I will guide you on how to solve it for the first two, that is your "quiteprimes" under 100 and under 1000.
1) Numbers under 100:
Since you are not allowed to divide by primes LESS THAN 2, 3, and 5, that means you must consider prime factors of 7 and higher. As a consequence, you must divide 100 / 7 =floor(14). Then you must count ALL prime number between 7 and 14. And you have:7, 11 and 13 =3. Next:floor(100/11)=9 and 9 < 11, therefore there are no prime to consider.

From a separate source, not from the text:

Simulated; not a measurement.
{"formula": "C12H13FO4", "space_group": "P2_1", "property": "relaxed structure and formation energy", "method": {"name": "r²SCAN+rVV10", "program": "dft", "known_error": "On molecular and organic crystals with hydrogen in our tests, none with a Hubbard U, it put 14 formation energies 0.1 eV per atom below their measured enthalpies, and made volumes 5% too small, on average. Its competing phases and elements may have used any of our builds. Put on one zero, their energies agreed within 0.13 meV per atom in nine of ten, but about one magnetic run in fifty ended in another state."}, "notes": ["The hull is built from a list of measured and predicted phases of these elements, in the same method. Most of those were relaxed by a learned potential and then loosely by DFT, which in a few left the potential's cell as it was.", "The formation energy leaves out zero-point energy, which matters with so much hydrogen.", "The cohesive energy is relative to free atoms, and not to free molecules.", "An organic compound can lie far above the hull and still keep, since its bonds change only over high barriers.", "The groups are judged by their atoms' distances, and leave out bonds to metals.", "A label such as C1 counts that element's sites, in the structure's order.", "The formation energy is relative to graphite, H₂ molecules, O₂ molecules and F₂ molecules.", "Our list of phases has no other structure of this formula, so none was compared.", "In a crystal of molecules, the gap in r²SCAN+rVV10 was typically 35 to 45% narrower than by G₀W₀ in our tests."], "values": {"formation_energy_eV_per_atom": -0.379, "energy_above_hull_meV_per_atom": 211, "cohesive_energy_eV_per_atom": 4.88, "band_gap_eV": 3.51, "gap_is_direct": true, "least_direct_gap_eV": 3.51, "density_g_per_cm3": 1.48, "volume_Å3_per_atom": 8.96, "magnetic_order": "none", "covalent_groups_of_non_metals_per_formula_unit": {"C12H13FO4": 1}, "dimensions_of_bonding": 0, "is_polar": true, "nearest_neighbours_Å": {"H–O": 0.98, "C–H": 1.08, "C–O": 1.22, "C–F": 1.35, "C–C": 1.38}, "neighbours": {"C1": "2 H at 1.09 and 1.10 Å (106° apart) and 2 C at 1.50 and 1.51 Å (C–C–C 111°)", "C2": "3 H at 1.09 Å and 1 C at 1.50 Å", "C3": "2 O at 1.22 and 1.33 Å (123° apart) and 1 C at 1.53 Å", "C4": "2 H at 1.09 Å (108° apart), 1 O at 1.46 Å and 1 C at 1.50 Å (O–C–C 108°)", "C5": "1 O at 1.23 Å and 2 C at 1.48 and 1.50 Å", "C6": "1 H at 1.10 Å, 1 O at 1.42 Å and 2 C at 1.51 and 1.53 Å", "C7, C9, C10 and C11": "1 H at 1.08 to 1.09 Å and 2 C at 1.38 to 1.40 Å (C–C–C 118 to 121°)", "C8": "3 C (2 at 1.40 and 1 at 1.48 Å)", "C12": "1 F at 1.35 Å and 2 C at 1.38 and 1.39 Å", "H1, H2, H3, H4, H5, H6, H7, H8, H9, H10, H11 and H12": "1 C at 1.08 to 1.10 Å", "H13": "1 O at 0.98 Å, facing 1 O at 1.72 Å (O–H···O 173°)", "O1": "2 C at 1.33 and 1.46 Å (116° apart)", "O2 and O3": "1 C at 1.22 to 1.23 Å", "O4": "1 H at 0.98 Å and 1 C at 1.42 Å", "F": "1 C at 1.35 Å"}, "lowest_mixture_of_other_formulas": [{"formula": "C", "share_of_atoms": 0.367}, {"formula": "H2O", "space_group": "R-3", "share_of_atoms": 0.3, "formation_energy_eV_per_atom": -1.067, "structure_is_from": "the Materials Project"}, {"formula": "CH4", "space_group": "I-43m", "share_of_atoms": 0.167, "formation_energy_eV_per_atom": -0.258, "structure_is_from": "the Materials Project"}, {"formula": "(H3O)F", "space_group": "Pnma", "share_of_atoms": 0.167, "formation_energy_eV_per_atom": -1.363, "structure_is_from": "the Materials Project"}], "energy_above_that_mixture_meV_per_atom": 211}, "structure": {"cell": {"a": 4.92, "b": 10.315, "c": 10.845, "beta": 102.5}, "sites": [["C", "2a", 0.014, 0, 0.4333], ["C", "2a", 0.0368, 0.3051, 0.9617], ["C", "2a", 0.0542, 0.5895, 0.7873], ["C", "2a", 0.1126, 0.7023, 0.9808], ["C", "2a", 0.1566, 0.6022, 0.5198], ["C", "2a", 0.155, 0.0539, 0.3336], ["C", "2a", 0.2846, 0.4482, 0.3602], ["C", "2a", 0.2974, 0.5711, 0.4158], ["C", "2a", 0.4293, 0.4228, 0.2662], ["C", "2a", 0.4538, 0.669, 0.3748], ["C", "2a", 0.4035, 0.1457, 0.7198], ["C", "2a", 0.4186, 0.0224, 0.7718], ["H", "2a", -0.0577, 0.8938, -0.0175], ["H", "2a", -0.0813, 0.3275, 0.8668], ["H", "2a", 0.12, 0.4181, 0.6045], ["H", "2a", 0.1416, 0.6133, 0.0366], ["H", "2a", 0.1713, 0.9602, 0.5109], ["H", "2a", 0.1616, 0.3714, 0.3895], ["H", "2a", 0.2442, 0.2724, -0.0447], ["H", "2a", 0.2727, 0.1416, 0.3685], ["H", "2a", 0.3154, 0.7347, 0.9677], ["H", "2a", 0.2819, 0.2205, 0.7529], ["H", "2a", 0.4254, 0.328, 0.2232], ["H", "2a", 0.4587, 0.7643, 0.417], ["H", "2a", 0.461, 0.9946, 0.2556], ["O", "2a", 0.0575, 0.1708, 0.1429], ["O", "2a", 0.1802, 0.7101, 0.5687], ["O", "2a", 0.2868, 0.5443, 0.8219], ["O", "2a", 0.3332, 0.9567, 0.3036], ["F", "2a", 0.2806, 0.9986, 0.8639]], "relaxed_in": "r²SCAN+rVV10", "before_relaxation": {"source": "a measured one from the Crystallography Open Database", "space_group": "P2_1", "cell": {"a": 5.059, "b": 10.704, "c": 11.363, "beta": 101.62}, "sites": [["C", "2a", 0.0246, 0, 0.4244], ["C", "2a", 0.049, 0.2837, 0.9691], ["C", "2a", 0.0508, 0.5871, 0.7868], ["C", "2a", 0.1109, 0.6964, 0.9713], ["C", "2a", 0.1398, 0.6002, 0.5243], ["C", "2a", 0.1518, 0.0504, 0.3254], ["C", "2a", 0.2738, 0.4477, 0.3779], ["C", "2a", 0.2742, 0.5684, 0.4245], ["C", "2a", 0.4078, 0.4241, 0.2858], ["C", "2a", 0.4188, 0.663, 0.3782], ["C", "2a", 0.4479, 0.1379, 0.7129], ["C", "2a", 0.4501, 0.016, 0.7558], ["H", "2a", 0.0383, 0.8638, 0.0405], ["H", "2a", 0.0617, 0.2513, 0.8917], ["H", "2a", 0.0932, 0.4308, 0.6063], ["H", "2a", 0.159, 0.6227, 0.0206], ["H", "2a", 0.1649, 0.9683, 0.4885], ["H", "2a", 0.1838, 0.3836, 0.4087], ["H", "2a", 0.2268, 0.2925, 0.0176], ["H", "2a", 0.264, 0.1228, 0.3551], ["H", "2a", 0.2756, 0.7366, 0.9596], ["H", "2a", 0.358, 0.2009, 0.7453], ["H", "2a", 0.4008, 0.3448, 0.252], ["H", "2a", 0.4237, 0.7433, 0.4098], ["H", "2a", 0.451, 0.9837, 0.2737], ["O", "2a", 0.0569, 0.1613, 0.1455], ["O", "2a", 0.1471, 0.7062, 0.5646], ["O", "2a", 0.2821, 0.5476, 0.8135], ["O", "2a", 0.3191, 0.9529, 0.2944], ["F", "2a", 0.321, 0.9935, 0.8469]]}}, "measured": ["The calculation began from the structure of COD 7224722 (Mo et al., RSC Adv., 2016, doi:10.1039/C6RA02500E)."], "notes_on_the_results": {"notes": ["DFT reaches this structure both by itself and after a learned potential has taken the relaxation's first steps. No distortion of lower symmetry was looked for, except any that an order of spins or orbitals brings, so the crystal may be unstable against one.", "Its volume ends 11% smaller than in the measured structure from which it began. The calculation leaves out thermal and zero-point expansion.", "The strongest bonds, judged by their lengths, form separate C₁₂H₁₃O₄F groups, and the shortest contact between those is H–O at 1.72 Å. Between atoms other than H it is O–O at 2.70 Å.", "No moments survive from a start with parallel spins.", "The band gap is direct, at Γ. The valence bands are as high at a point near k = (0.1, 0, −0.14), to within 0.01 eV. The conduction bands are as low at the zone-boundary point k = (0, 0, 0.5), to within 0.01 eV. Here k is in the reciprocal axes of the conventional cell."]}, "run_times": {"relaxation_and_ground_state": ["The learned potential PET-MAD, first guess at the structure, which DFT may not use (60 atoms): 40 s on 4 vCPUs (Intel Xeon).", "r²SCAN+rVV10 single point, 2 runs (60 atoms, 20 k-points, spin-polarised): 21 to 25 s each on 16 vCPUs (Intel Xeon).", "r²SCAN+rVV10 relaxation, 4 runs (60 atoms): from 34 s (12 k-points, 15 steps) to 52 s (20 k-points, 15 steps) on 16 vCPUs, summing to 2.8 min.", "r²SCAN+rVV10 single point with band energies, 2 runs (60 atoms, 20 k-points): 12 s (bands at 22 k-points) and 33 s (bands at 66 k-points) on 16 vCPUs (AMD EPYC).", "Together these used 72 vCPU-minutes."]}}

So, the total number of "quiteprimes" is the number of prime numbers as we calculated them above =3
2)Numbers under 1000
This is very similar to above calculation for 100, except for the larger number of 1000:
You will divide: 1000 / 7=floor(142). Then you will have to count all prime number between 7 and 142 and you should get: 31. Next you will divide 1000 / 11 =floor(90). Then you will count all prime numbers between 11 and 90 and you should get:20. Then you would continue with this process for: 1000 / 13 =floor(76) and count all the prime numbers beteen 13 and 76 and you should get:16.......and so on. Then you would add them all up:31 + 20 + 16.......etc. and you should get: 94.
3) All other examples in your question are calculated in EXACTLY the same way, except for a big number like 90,000 it will take quite a bit of work to count them all.
Note: There maybe an easier way of calculating them, but I don't know of any. Good luck to you.